**Task description**. Using the data below, return the stretch from the line that contains "measurements | 11.1 |" through the line that contains "measurements | 8.3 |", both included, exactly as it stands and nothing beyond it.

**Supplied data**.
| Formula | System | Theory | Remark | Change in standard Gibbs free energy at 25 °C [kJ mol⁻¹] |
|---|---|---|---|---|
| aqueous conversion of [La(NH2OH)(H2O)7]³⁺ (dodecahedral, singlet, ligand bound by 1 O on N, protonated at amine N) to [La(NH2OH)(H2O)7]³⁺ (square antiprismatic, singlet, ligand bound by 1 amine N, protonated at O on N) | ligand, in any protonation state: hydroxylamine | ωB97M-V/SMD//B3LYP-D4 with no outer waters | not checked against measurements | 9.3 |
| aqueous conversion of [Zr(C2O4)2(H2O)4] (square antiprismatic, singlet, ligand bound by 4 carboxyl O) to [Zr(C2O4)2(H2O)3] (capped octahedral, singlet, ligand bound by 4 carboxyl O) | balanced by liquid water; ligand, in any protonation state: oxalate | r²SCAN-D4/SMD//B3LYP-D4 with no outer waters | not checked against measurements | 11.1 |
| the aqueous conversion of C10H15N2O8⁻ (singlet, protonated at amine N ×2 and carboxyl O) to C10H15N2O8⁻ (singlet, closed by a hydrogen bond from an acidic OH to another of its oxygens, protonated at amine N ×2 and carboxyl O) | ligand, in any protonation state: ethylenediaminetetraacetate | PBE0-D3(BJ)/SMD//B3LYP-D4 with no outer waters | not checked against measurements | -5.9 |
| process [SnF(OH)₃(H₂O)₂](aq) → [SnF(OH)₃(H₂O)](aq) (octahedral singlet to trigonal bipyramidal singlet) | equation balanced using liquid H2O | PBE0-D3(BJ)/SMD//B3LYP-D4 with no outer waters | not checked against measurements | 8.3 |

--

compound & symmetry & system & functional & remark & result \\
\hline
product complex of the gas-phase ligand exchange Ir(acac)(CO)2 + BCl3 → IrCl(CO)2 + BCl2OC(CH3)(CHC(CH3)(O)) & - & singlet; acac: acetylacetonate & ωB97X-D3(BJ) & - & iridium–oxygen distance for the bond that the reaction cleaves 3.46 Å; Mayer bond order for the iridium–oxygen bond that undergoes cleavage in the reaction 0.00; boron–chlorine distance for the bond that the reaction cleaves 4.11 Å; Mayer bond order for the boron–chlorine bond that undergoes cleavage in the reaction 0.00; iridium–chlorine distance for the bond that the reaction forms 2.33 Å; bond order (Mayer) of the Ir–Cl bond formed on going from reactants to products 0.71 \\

--

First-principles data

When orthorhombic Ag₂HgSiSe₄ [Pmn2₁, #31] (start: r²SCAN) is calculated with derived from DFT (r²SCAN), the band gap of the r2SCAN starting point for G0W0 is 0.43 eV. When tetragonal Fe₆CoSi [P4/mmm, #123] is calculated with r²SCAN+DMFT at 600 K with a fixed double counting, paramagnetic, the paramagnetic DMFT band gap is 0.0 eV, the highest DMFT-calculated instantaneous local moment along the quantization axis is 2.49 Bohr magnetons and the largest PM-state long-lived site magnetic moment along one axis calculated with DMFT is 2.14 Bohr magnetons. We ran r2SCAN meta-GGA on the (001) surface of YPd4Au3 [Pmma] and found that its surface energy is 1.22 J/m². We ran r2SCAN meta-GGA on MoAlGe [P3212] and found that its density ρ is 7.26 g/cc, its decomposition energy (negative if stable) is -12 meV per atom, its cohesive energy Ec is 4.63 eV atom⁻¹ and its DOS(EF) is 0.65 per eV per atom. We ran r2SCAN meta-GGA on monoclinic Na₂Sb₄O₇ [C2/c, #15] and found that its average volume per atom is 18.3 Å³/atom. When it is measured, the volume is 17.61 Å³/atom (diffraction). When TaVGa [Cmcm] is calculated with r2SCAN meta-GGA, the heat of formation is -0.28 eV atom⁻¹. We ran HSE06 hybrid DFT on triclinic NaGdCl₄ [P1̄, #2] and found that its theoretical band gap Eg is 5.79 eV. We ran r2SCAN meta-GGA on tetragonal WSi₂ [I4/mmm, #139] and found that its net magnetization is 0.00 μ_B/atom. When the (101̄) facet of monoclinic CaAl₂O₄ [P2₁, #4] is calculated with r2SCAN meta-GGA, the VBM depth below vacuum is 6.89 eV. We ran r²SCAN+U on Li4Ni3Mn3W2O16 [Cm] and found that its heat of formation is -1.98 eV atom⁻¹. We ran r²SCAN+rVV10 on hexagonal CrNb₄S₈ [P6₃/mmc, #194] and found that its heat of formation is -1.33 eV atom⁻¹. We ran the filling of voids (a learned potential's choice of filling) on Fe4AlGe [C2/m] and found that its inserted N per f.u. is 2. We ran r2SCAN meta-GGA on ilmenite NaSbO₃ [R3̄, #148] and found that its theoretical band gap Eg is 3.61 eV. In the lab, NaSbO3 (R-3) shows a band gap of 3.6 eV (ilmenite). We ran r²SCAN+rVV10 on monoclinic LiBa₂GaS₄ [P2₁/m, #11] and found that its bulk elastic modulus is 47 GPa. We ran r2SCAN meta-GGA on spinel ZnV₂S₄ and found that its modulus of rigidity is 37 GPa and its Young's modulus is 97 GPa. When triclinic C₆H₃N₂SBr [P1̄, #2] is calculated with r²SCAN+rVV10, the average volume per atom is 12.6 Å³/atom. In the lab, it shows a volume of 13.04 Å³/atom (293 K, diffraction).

**Response to this exercise**.
| aqueous conversion of [Zr(C2O4)2(H2O)4] (square antiprismatic, singlet, ligand bound by 4 carboxyl O) to [Zr(C2O4)2(H2O)3] (capped octahedral, singlet, ligand bound by 4 carboxyl O) | balanced by liquid water; ligand, in any protonation state: oxalate | r²SCAN-D4/SMD//B3LYP-D4 with no outer waters | not checked against measurements | 11.1 |
| the aqueous conversion of C10H15N2O8⁻ (singlet, protonated at amine N ×2 and carboxyl O) to C10H15N2O8⁻ (singlet, closed by a hydrogen bond from an acidic OH to another of its oxygens, protonated at amine N ×2 and carboxyl O) | ligand, in any protonation state: ethylenediaminetetraacetate | PBE0-D3(BJ)/SMD//B3LYP-D4 with no outer waters | not checked against measurements | -5.9 |
| process [SnF(OH)₃(H₂O)₂](aq) → [SnF(OH)₃(H₂O)](aq) (octahedral singlet to trigonal bipyramidal singlet) | equation balanced using liquid H2O | PBE0-D3(BJ)/SMD//B3LYP-D4 with no outer waters | not checked against measurements | 8.3 |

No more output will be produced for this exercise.